The early red series had shown the duo in their native East London habitat, juxtaposing their ever-present self images with views of the Thames, London's train stations, streets and parks. In Bad Thoughts, by contrast, the artists retreat into their own private realm, recalling the more claustrophobic space of their earlier Drinking Sculptures. This isolation becomes the subject of Bad Thoughts and the following two series, Dead Boards and Dusty Corners, which are made up exclusively of images taken within the walls of their Fournier Street lodgings, stripped bare of furniture and personal possessions. At the time, the artists had recently acquired the East London terraced townhouse and were restoring it to its early Georgian splendour, a project which they have painstakingly undertaken over the last thirty years. Built for French Huguenot master silk-weavers and mercers, the houses of Fournier Street were fitted out with fine wooden panelling and elaborate joinery, such as carved staircases, fireplaces and highly detailed door-cases by the master craftsmen of the day. For the artists - who consider themselves to be Living Sculptures - their home and immediate surroundings, like their personal appearance, are an integral part of their ongoing sculptural work. The present series, along with Dead Boards and Dusty Corners, portrays the importance of their domestic environment.  

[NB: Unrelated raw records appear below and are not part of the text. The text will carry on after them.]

Neural-network predictions for materials that may not exist (not first-principles results)

[ML-DFT-r2SCAN] Ni7Tl2Sc7P3S9 (R3m, no. 160): single-crystal elastic constant C11 = 148 GPa
[ML-DFT-r2SCAN] InZn2Pd5 (I4/mmm, no. 139): single-crystal elastic constant C11 = 221 GPa
[ML-DFT-r2SCAN] ordered CaIr2In0.5Al1.5 (P-4m2, no. 115): single-crystal elastic constant C11 = 169 GPa
[ML-DFT-r2SCAN] Pd4BaGe4 (I4/m, no. 87): single-crystal elastic constant C11 = 123 GPa
[ML-DFT-r2SCAN] Rh3Ga11Nb9Mn24Sm3 (P3m1, no. 156): single-crystal elastic constant C11 = 209 GPa
[ML-DFT-r2SCAN] Ga4B39N32 (P-3m1, no. 164): single-crystal elastic constant C11 = 451 GPa
[ML-DFT-r2SCAN] Sn6CoTe3N2 (P4/mmm, no. 123): single-crystal elastic constant C11 = 114 GPa
[ML-DFT-r2SCAN] V6Sc2SiO20 (Pmn2_1, no. 31): single-crystal elastic constant C11 = 94 GPa
[ML-DFT-r2SCAN] Mg3Ni2Au (P4/mmm): single-crystal elastic constant C11 = 126 GPa
[ML-DFT-r2SCAN] Rh5KGe2 (Immm, no. 71): single-crystal elastic constant C11 = 179 GPa
[ML-r2SCAN+rVV10] AuCaSb (P6_3/mmc, no. 194): single-crystal elastic constant C11 = 146 GPa
[ML-DFT-r2SCAN] InPt4Ac (F-43m, no. 216): single-crystal elastic constant C11 = 200 GPa
[ML-DFT-r2SCAN] Ho12Mn2Cd5Ga5 (Immm): single-crystal elastic constant C11 = 111 GPa
[ML-DFT-r2SCAN] Hf2Zr12Co9GeIr5 (P4/mmm, no. 123): single-crystal elastic constant C11 = 259 GPa
[ML-DFT-r2SCAN] Be2Gd2GeO7 (P-42_1m, no. 113): single-crystal elastic constant C11 = 285 GPa
[ML-DFT-r2SCAN] ScCrMn (I212121): single-crystal elastic constant C11 = 124 GPa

The artists' first photographic works were in part the documentary residue of their early performance-based art, the Living Sculpture pieces begun in 1969, in one of which the artists, made-up, suited and standing on a pedestal, pantomimed to a tinny recording of the drinking-hall song 'Underneath the Arches'. In the 1970s, with the onset of impermanent performance and process-based art, the need for documentation was keenly felt in artistic circles. This impulse for documentation became integral to the communication of Gilbert & George's artistic vision and their 'Art for All' conviction that art must strive towards social betterment.  Although made over thirty years ago, the Bad Thoughts possesses a resolute modernity which is the hallmark of their groundbreaking creative process, which witnessed the collapse of artist into artwork. Pioneering a new art form, their work ignores the usual divisions between sculpture, painting and photography while also rejecting the modernist habit of seeing a difference between art and life. As the artists say, "Our lives are one big sculpture" (Carter Ratcliff, op cit, p. X).